Unlike \(\lambda 2\) & \(\lambda \underline{\omega}\), dependent types are not something seen in familiar languages like C++ or Rust. Because of that, and, frankly, because I've found them challenging to understand, I'm going to proceed more slowly than in the earlier posts.
However, that work will, I hope, pay off in the second half of this post when we finally get to the point to which I've been working all this time: using a type system as a framework for formal proof, in which proving things becomes an exercise in term finding (in fact, the "P" in \(\lambda P\) stands for "Predicate").
\(\lambda P\)
Motivational Example
Let's use a standard motivational example for dependent types: length-indexed lists. Suppose we're working in Haskell, we're using lists of Double
to represent vectors, and we'd like to implement the venerable SAXPY operation (Scalar Alpha X Plus Y):
saxpy :: Double -> [Double] -> [Double] -> [Double] saxpy alpha x y = zipWith (\x y -> alpha*x + y) x y
The problem here, of course, is: what if the two vectors are of different size? This implementation will happily return an answer (it will stop the "zip" operation at the end of the shorter of the two vectors), but that answer will be meaningless.

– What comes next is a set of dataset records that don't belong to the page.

BiPdLa in F-43m, #216, excess electron self-trapped as a small polaron | r²SCAN+rVV10 (remark: no self-trapped carrier was found) | E_trap: 0.00 eV
lanthanum borogermanate stillwellite in P31, #144, excess electron self-trapped as a small polaron | r2SCAN meta-GGA | E_trap: 1.29 eV | depth of the level below the bottom of the conduction band: 3.92 eV | lattice deformation energy: 2.63 eV
C14H8Cu2N6O in C2/c, #15, excess electron self-trapped as a small polaron | r²SCAN+rVV10 (remark: no self-trapped carrier was found) | E_trap: 0.00 eV
Ba3Zr2O7 in I4/mmm, self-trapped hole | r2SCAN meta-GGA | E_trap: 0.53 eV | energy level above the valence band maximum: 1.59 eV | lattice deformation energy: 1.06 eV | migration barrier: 0.10 eV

β-Nb2C in P-31m by r²SCAN+rVV10 => formation energy -0.6 eV/atom; vs experiment: Nb2C (α, orthorhombic): formation enthalpy -191.5 kJ/mol
BiMg2O2(AsO4) in Cmcm by r²SCAN => formation energy -2.1 eV/atom
ZnNa2GeO4 in No. 7, without spin polarization by r²SCAN => formation energy -1.9 eV/atom
EuSiO3 in No. 36 by r²SCAN => formation energy -3.1 eV/atom
Pd2Mg3Sr in No. 191 by r²SCAN => formation energy -0.5 eV/atom
B2 CoZr by GGA-PBE => formation energy -0.3 eV/atom; vs experiment: formation enthalpy -71.6 kJ/mol (298 K, direct synthesis calorimetry)
VLi4O4Cl in No. 4 by r²SCAN => formation energy -2.4 eV/atom
Te8IBr in No. 1 by r²SCAN+rVV10 => formation energy 0.0 eV/atom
Computed values

r2SCAN run on Zn10Cu2Mg (space group P-1), Co atom occupying a Cu lattice site (Co_Cu) (site 2 of 2), 1 in 4 finished: density of states within about 0.4 eV of the Fermi level = 0.295 states/eV per atom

1. Eu₃IrO₇ (space group Cmcm): r2SCAN meta-GGA total magnetic moment per atom 1.45 Bohr magnetons per atom
2. ZrPd6Pt5 (space group Immm): r2SCAN meta-GGA D(EF) with spin-orbit interaction 1.06 per eV per atom
3. RhAl₅ (space group I4/mcm): r2SCAN meta-GGA 4d-projected local density of states at the Fermi level per eV per rhodium atom 0.15, 3p-projected local density of states at the Fermi level per eV per aluminum atom 0.21
4. Ag₅BiTe₄ (space group Pmmn): HSE06 hybrid DFT calculated electronic band gap 0.40 eV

DFT results

r2SCAN with HSE06's shift predicts that amorphous Ti₀.₅₈Zn₀.₂₇Ta₀.₁₅O₁.₈ (remark: a learned potential made the glass) has a calculated optical band gap (Tauc) of 4.16 eV and an optical constant n at 633 nm of 2.262.
r2SCAN+D3 gives amorphous Ge24Sb12Se64 (remark: a learned potential made the glass) a ΔE_form of -0.191 eV atom⁻¹.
Computed values

vacuum-separated Hf0.5Zr0.5O2 (-101) slab containing 16 cation layers and constructed from the monoclinic structure (space group P21/c), clean surfaces, Hf and Zr occupying alternate lattice planes | r2SCAN+rVV10 (remark: not checked against measurements) | layer-resolved ECoN averaged over both slab faces, cation layer 7 from the surface: 6.8 | layer-resolved ECoN averaged over both slab faces, cation layer 8 from the surface: 6.8
a free-standing (011) film of 8 cation layers cut from polar orthorhombic (Pca21) HfO2, polar axis c, bare, faces named by its polarization as cut | r2SCAN+rVV10 (remark: not checked against measurements; the film left that phase as it relaxed, and what it became depends on the search) | effective coordination number (ECoN) of cation layer 7 from the positive polar face: 6.5 | effective coordination number (ECoN) of cation layer 8 from the positive polar face: 5.6
slab model of the orthorhombic Pca21 ZrO2 (101) surface (free-standing, 8 cation layers), c as the polar axis, uptake of 2 H2O per surface in a 37 Å² cell | r2SCAN+rVV10 (remark: not checked against measurements; it may have no barrier to the lower form; only metastable) | effective coordination number (ECoN) of cation layer 7 from the positive polar face: 6.4 | effective coordination number (ECoN) of cation layer 8 from the positive polar face: 5.9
Calculated properties

Within r2SCAN, gallium impurity on the Si site at a rough Si(001)/SiO2 interface (incorporated dose: 0.42x10^14 at/cm2) (remark: includes band bending; an idealized interface; this method failed its lab check) is found to have a potential step from the dopant (rise of SiO2's bands against Si's) of 0.30 eV.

Computed values

## Hf5CN4(110) (I4/m, No. 87), d_slab = 5.1 Å
vdW-DF-cx results
electron work function: 2.41 eV

## MoSeTe (P6_3mc, No. 186), two-dimensional crystal, 4 layers thick
DFT (PBE) results
remark: doubtful
electron work function: 3.43 eV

First-principles data

Ta3Sb2 (space group R-3m), on the lattice of Sc3Sb2 by GGA-PBEsol (remark: without LO-TO splitting) => top optical phonon 166 cm⁻¹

Of course, we could add a check to our implementation, before the zipWith
invocation, and perhaps abort execution. Better would be to return Maybe [Double]
, with the convention that we'll return Nothing
on error, but this would require our callers to unpack this at every call site (I jest; of course our callers won't always check). Really, what we'd like to do is make the length of the vector part of its type, and arrange to have invocations of saxpy
on arguments of different lengths just be illegal.
In order to do this, we'd need a term in our type system something like:
\begin{equation} \lambda n:\mathbb{N}.\mathbb{V}_n \end{equation}where \(\mathbb{V}_n\) is the set of all vectors of length \(n\). Such a term could be regarded as an indexed type family in that it describes not a single type, but a family of types, each corresponding to some \(n\in \mathbb{N}\), Notably, the type of such a term would have to be \(\mathbb{N}\rightarrow\ast\), something heretofore illegal.
The Π Type
We'll represent indexed type families with a "Π-type": a term of the form \(\Pi x:A.M\) where \(A:\ast\) and \(M\) is a type. We could have a formation rule that looks something like:
\begin{equation} \textbf{(form-v0) } \frac{\Gamma\vdash A:\ast\quad\Gamma,x:A\vdash B:\square}{\Gamma\vdash\Pi x:A.B:\square} \end{equation}Cool, cool: we can express families of types indexed by some other type, and that mapping is itself \(\square\).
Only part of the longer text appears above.